ICP 1 - Gnkhakimova/CS5590-BigData GitHub Wiki
ICP 1
Installation / Cloudera / Hue
Tasks
- Install Cloudera and Virtual Box
- Load two .txt files to HDFS and append them to third file.
- Display appended file on terminal
- Visualize appended file using Hue
- Append three existing files into fourth file in HDFS
Configuration
- Cloudera 5.13.0
- Oracle VM 6.0
- Hue account
Features
In this ICP 1 we used Cloudera terminal to complete task, which required to create, load, append files in HDFS. For visualization part we used Hue to display appended file.
1. Installation
Install Cloudera and Oracle VM and run Cloudera on VM.
2. Download dataset
Created localfile directory on desktop and downloaded two datasets from given links.
3. HDFS
Copied files to HDFS from local machine. Appended two files into third, newly created file called "out.txt". Displayed head and tail of the file on Cloudera terminal. Appended existing 3 files into new file called "final.txt"

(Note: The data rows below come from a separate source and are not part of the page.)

C -0.476 9.727 19.529
C 4.563 1.906 19.767
C -1.225 5.218 19.776
H 3.464 6.765 19.824
C 5.683 0.999 19.892
C -0.119 4.294 19.901
C 4.46 7.189 19.931
H 4.057 9.399 19.918
C 4.771 8.583 20
H 4.534 2.926 20.147
H 5.772 5.369 20.066
H -1.224 6.243 20.147
C 5.678 6.452 20.074
H 6.69 1.295 20.186
H 0.896 4.574 20.182
C 6.742 7.395 20.235
C 6.181 8.71 20.196
H -4.805 9.641 20.318
H -3.745 7.152 20.401

A slab (C15H15Ni39Si72), relaxed in rev-vdW-DF2 with the first 54 atoms held:
141
Lattice="11.5344 0 0 -5.7672 9.9891 0 0 0 30" pbc="T T F"
Si 0 2.22 6
Si 3.845 2.22 6
Si 7.69 2.22 6
Si -1.922 5.55 6
Si 1.922 5.55 6
Si 5.767 5.55 6
Si -3.845 8.879 6
Si 0 8.879 6
Si 3.845 8.879 6
Ni 1.922 1.11 6.785
Ni 5.767 1.11 6.785
Ni 9.612 1.11 6.785
Ni 0 4.44 6.785
Ni 3.845 4.44 6.785
Ni 7.69 4.44 6.785
Ni -1.922 7.769 6.785
Ni 1.922 7.769 6.785
Ni 5.767 7.769 6.785
Si 0 0 7.57
Si 3.845 0 7.57
Si 7.69 0 7.57
Si -1.922 3.33 7.57
Si 1.922 3.33 7.57
Si 5.767 3.33 7.57
Si -3.845 6.659 7.57
Si 0 6.659 7.57
Si 3.845 6.659 7.57
Si 1.922 1.11 9.139
Si 5.767 1.11 9.139
Si 9.612 1.11 9.139
Si 0 4.44 9.139
Si 3.845 4.44 9.139
Si 7.69 4.44 9.139
Si -1.922 7.769 9.139
Si 1.922 7.769 9.139
Si 5.767 7.769 9.139
Ni 0 0 9.924
Ni 3.845 0 9.924
Ni 7.69 0 9.924
Ni -1.922 3.33 9.924
Ni 1.922 3.33 9.924
Ni 5.767 3.33 9.924
Ni -3.845 6.659 9.924
Ni 0 6.659 9.924
Ni 3.845 6.659 9.924
Si 0 2.22 10.709
Si 3.845 2.22 10.709
Si 7.69 2.22 10.709
Si -1.922 5.55 10.709
Si 1.922 5.55 10.709
Si 5.767 5.55 10.709
Si -3.845 8.879 10.709
Si 0 8.879 10.709
Si 3.845 8.879 10.709
Si -1.891 3.3 12.281
Si 1.942 3.321 12.273
Si 5.803 3.298 12.27
Si -3.812 6.641 12.272
Si 0.033 6.646 12.28
Si 3.862 6.642 12.278
Si -5.741 9.98 12.283
Si -1.877 9.977 12.277
Si 1.947 9.977 12.283
Ni 3.867 2.209 13.026
Ni -1.891 5.524 13.026
Ni 5.798 5.507 13.031
Ni -3.792 8.873 13.035
Ni 0.035 2.205 13.072
Ni 7.726 2.203 13.09
Ni 1.944 5.53 13.077
Ni 0.036 8.856 13.085
Ni 3.859 8.867 13.052
Si 5.806 7.747 13.736
Si 1.952 1.089 13.882
Si 5.798 1.092 13.876
Si 9.652 1.089 13.894
Si 0.031 4.413 13.899
Si 3.877 4.43 13.871
Si 7.72 4.416 13.895
Si 1.96 7.748 13.912
Si -1.889 7.753 13.873
Si 3.896 2.219 15.321
Si -1.876 5.523 15.321
Si 5.848 5.496 15.411
Si -3.749 8.877 15.434
Si 3.891 8.851 15.43
Si 0.057 2.192 15.503
Si 7.762 2.193 15.52
Si 1.942 5.522 15.481
Si 0.071 8.847 15.503
Ni 5.862 7.739 15.943
Ni 9.694 1.039 16.191
Ni 1.988 1.085 16.183
Ni 5.81 1.096 16.162
Ni 0.016 4.42 16.2
Ni 7.747 4.422 16.21
Ni 3.899 4.456 16.168
Ni -1.871 7.743 16.156
Ni 2.007 7.732 16.249
Si 4.033 6.7 16.921
Si 1.936 3.359 16.988
Si 5.857 3.358 16.998
Si 0.077 6.67 16.998
Si 5.851 9.828 16.986
Si 1.977 9.978 16.957
Si -1.866 3.242 17.082
Si 7.626 6.733 17.094
Si -1.85 9.922 17.059
Ni 3.896 2.279 17.577
Ni -1.913 5.612 17.576
Ni 5.801 7.692 18.362
C 9.603 3.102 19.099
C -1.886 9.757 19.076
C 3.432 1.166 19.339
H 8.921 2.271 19.32
C -2.375 4.506 19.345
H -2.561 8.919 19.287
H 2.389 1.449 19.469
H 0.087 2.173 19.509
H 8.115 4.783 19.471
H 0.145 8.838 19.472
C -0.493 9.72 19.532
C -0.541 3.063 19.56
C 4.551 1.901 19.769
C -1.253 5.239 19.771
H 3.45 6.719 19.797
C 5.669 0.991 19.896
C -0.138 4.326 19.907
C 4.439 7.157 19.913
H 4.005 9.362 19.903
C 4.73 8.555 19.991
H 5.775 5.354 20.054
H -1.265 6.264 20.14
C 5.666 6.437 20.065
H 6.676 1.284 20.193
H 4.524 2.921 20.151
H 0.873 4.619 20.191
C 6.716 7.394 20.242
C 6.136 8.701 20.202
H -4.864 9.639 20.334
H -3.77 7.165 20.418

A slab (C20H20Ni40Si72), relaxed in rev-vdW-DF2 with the first 54 atoms held:
152
Lattice="11.5344 0 0 -5.7672 9.9891 0 0 0 30" pbc="T T F"
Si 0 2.22 6
Si 3.845 2.22 6
Si 7.69 2.22 6
Si -1.922 5.55 6
Si 1.922 5.55 6
Si 5.767 5.55 6
Si -3.845 8.879 6
Si 0 8.879 6
Si 3.845 8.879 6
Ni 1.922 1.11 6.785
Ni 5.767 1.11 6.785
Ni 9.612 1.11 6.785
Ni 0 4.44 6.785
Ni 3.845 4.44 6.785
Ni 7.69 4.44 6.785
Ni -1.922 7.769 6.785
Ni 1.922 7.769 6.785
Ni 5.767 7.769 6.785
Si 0 0 7.57
Si 3.845 0 7.57
Si 7.69 0 7.57
Si -1.922 3.33 7.57
Si 1.922 3.33 7.57
Si 5.767 3.33 7.57
Si -3.845 6.659 7.57
Si 0 6.659 7.57
Si 3.845 6.659 7.57
Si 1.922 1.11 9.139
Si 5.767 1.11 9.139
Si 9.612 1.11 9.139
Si 0 4.44 9.139
Si 3.845 4.44 9.139
Si 7.69 4.44 9.139
Si -1.922 7.769 9.139
Si 1.922 7.769 9.139
Si 5.767 7.769 9.139
Ni 0 0 9.924
Ni 3.845 0 9.924
Ni 7.69 0 9.924
Ni -1.922 3.33 9.924
Ni 1.922 3.33 9.924
Ni 5.767 3.33 9.924
Ni -3.845 6.659 9.924
Ni 0 6.659 9.924
Ni 3.845 6.659 9.924
Si 0 2.22 10.709
Si 3.845 2.22 10.709
Si 7.69 2.22 10.709
Si -1.922 5.55 10.709
Si 1.922 5.55 10.709
Si 5.767 5.55 10.709
Si -3.845 8.879 10.709
Si 0 8.879 10.709
Si 3.845 8.879 10.709
Si 7.72 0 12.274
Si -1.9 3.319 12.285
Si 1.958 3.31 12.295
Si 5.798 3.318 12.287
Si -3.826 6.634 12.27
Si 0.04 6.626 12.292
Si 3.862 6.62 12.288
Si -5.745 9.983 12.262
Si -1.881 9.976 12.277
Ni 0.025 2.201 13.043
Ni -3.829 8.864 13.015
Ni 0.052 8.858 13.038
Ni 3.878 8.854 12.994
Ni 3.889 2.199 13.059
Ni 7.719 2.212 13.092
Ni -1.903 5.533 13.051
Ni 1.954 5.509 13.106
Ni 5.791 5.537 13.065
Si 1.952 1.096 13.807
Si 1.965 7.747 13.842
Si -1.892 7.763 13.778
Si 5.801 1.081 13.901
Si 9.65 1.087 13.866
Si 0.006 4.41 13.876
Si 3.897 4.408 13.907
Si 7.716 4.445 13.902
Si 5.806 7.753 13.867
Si 3.915 8.867 15.29
Si -3.797 8.866 15.367
Si 0.115 8.873 15.44
Si 0.041 2.187 15.457
Si 3.927 2.171 15.468
Si 7.736 2.226 15.483
Si -1.886 5.541 15.457
Si 5.788 5.539 15.488
Si 1.996 5.5 15.565
Ni -1.828 7.792 16.015
Ni 1.983 1.093 16.057
Ni 2.038 7.735 16.116
Ni 5.804 1.069 16.229
Ni 9.684 1.1 16.154
Ni -0.003 4.401 16.156
Ni 3.922 4.362 16.2
Ni 7.728 4.533 16.207
Ni 5.839 7.769 16.162
Si 7.737 0.006 16.931
Si 1.941 3.279 16.917
Si 0.048 6.66 16.878
Si 5.91 3.311 17.022
Si 9.538 3.321 17.021
Si -3.717 6.81 17.012
Si 3.961 6.579 17.075
Si -1.963 9.938 17.052
Si -5.574 9.982 17.101
Ni 3.927 8.934 17.558
Ni -2.215 8.014 18.42
Ni 2.005 0.686 18.461
Ni 7.697 3.459 18.517
C 1.815 3.139 18.903
C -0.079 6.79 18.858
H -0.315 2.343 19.103
H -1.715 5.22 19.137
C 3.994 6.473 19.099
H 0.551 8.983 19.088
H 4.045 2.83 19.247
H 1.666 4.197 19.214
H 0.827 6.243 19.208
C 3.478 7.853 19.343
C -0.172 8.204 19.331
C 0.738 2.206 19.35
H 3.383 5.613 19.402
H 6.098 5.698 19.398
C -1.37 6.228 19.355
H 8.839 1.108 19.529
H 6.146 1.319 19.533
C 3.034 2.483 19.451
C 5.404 6.529 19.505
H 2.43 8.079 19.522
C 4.566 8.656 19.727
C 5.736 7.812 19.843
C 8.266 1.966 19.872
C 6.851 2.077 19.869
H 6.742 8.173 20.056
H 4.486 9.671 20.112
C -1.993 7.123 20.244
C -1.238 8.353 20.225
C 1.249 1.267 20.266
C 2.684 1.439 20.308
C 8.8 3.206 20.37
C 6.513 3.382 20.371
H -1.682 3.424 20.535
H 5.508 3.769 20.521
C 7.712 4.06 20.698
H -2.874 6.926 20.849
H -1.44 9.236 20.821
H 0.671 0.564 20.863
H 3.373 0.883 20.936
H 7.778 5.055 21.127

A slab (C20H20Ni40Si72), relaxed in rev-vdW-DF2 with the first 54 atoms held:
152
Lattice="11.5344 0 0 -5.7672 9.9891 0 0 0 30" pbc="T T F"
Si 0 2.22 6
Si 3.845 2.22 6
Si 7.69 2.22 6
Si -1.922 5.55 6
Si 1.922 5.55 6
Si 5.767 5.55 6
Si -3.845 8.879 6
Si 0 8.879 6
Si 3.845 8.879 6
Ni 1.922 1.11 6.785
Ni 5.767 1.11 6.785
Ni 9.612 1.11 6.785
Ni 0 4.44 6.785
Ni 3.845 4.44 6.785
Ni 7.69 4.44 6.785
Ni -1.922 7.769 6.785
Ni 1.922 7.769 6.785
Ni 5.767 7.769 6.785
Si 0 0 7.57
Si 3.845 0 7.57
Si 7.69 0 7.57
Si -1.922 3.33 7.57
Si 1.922 3.33 7.57
Si 5.767 3.33 7.57
Si -3.845 6.659 7.57
Si 0 6.659 7.57
Si 3.845 6.659 7.57
Si 1.922 1.11 9.139
Si 5.767 1.11 9.139
Si 9.612 1.11 9.139
Si 0 4.44 9.139
Si 3.845 4.44 9.139
Si 7.69 4.44 9.139
Si -1.922 7.769 9.139
Si 1.922 7.769 9.139
Si 5.767 7.769 9.139
Ni 0 0 9.924
Ni 3.845 0 9.924
Ni 7.69 0 9.924
Ni -1.922 3.33 9.924
Ni 1.922 3.33 9.924
Ni 5.767 3.33 9.924
Ni -3.845 6.659 9.924
Ni 0 6.659 9.924
Ni 3.845 6.659 9.924
Si 0 2.22 10.709
Si 3.845 2.22 10.709
Si 7.69 2.22 10.709
Si -1.922 5.55 10.709
Si 1.922 5.55 10.709
Si 5.767 5.55 10.709
Si -3.845 8.879 10.709
Si 0 8.879 10.709
Si 3.845 8.879 10.709
Si -1.891 3.322 12.27
Si 1.96 3.326 12.28
Si 5.806 3.317 12.261
Si -3.816 6.638 12.268
Si 0.036 6.646 12.296
Si 3.856 6.662 12.29
Si -1.89 9.958 12.28
Si 1.945 9.96 12.289
Si 5.771 9.974 12.281
Ni 0.018 2.222 13.031
Ni 3.914 2.206 13.043
Ni 7.722 2.198 13.029
Ni 5.785 5.536 13.027
Ni -3.838 8.84 13.031
Ni -1.891 5.532 13.073
Ni 1.958 5.534 13.076
Ni 0.029 8.86 13.085
Ni 3.86 8.873 13.098
Si 1.95 1.097 13.712
Si 5.815 1.08 13.916
Si 9.66 1.104 13.899
Si 0.044 4.419 13.893
Si 3.874 4.417 13.896
Si 7.717 4.421 13.862
Si 1.951 7.748 13.933
Si -1.909 7.758 13.88
Si 5.78 7.76 13.899
Si 7.749 2.179 15.334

- Created directory called ICP1 in HDFS
- Copied two text files to HDFS directory from local machine
- Appended two copied files into new third file called out.txt
- Displaying head of the third file in terminal
- Displaying tail of the third file in terminal
- Appended three files into newly created fourth file called final.txt
4. Hue
Visualized appended file using Hue by going to HDFS folder and selecting a path to the file.
Limitations
- Download time is very long
- Had issues with opening Cloudera from VM, which required to empty some space on my local machine.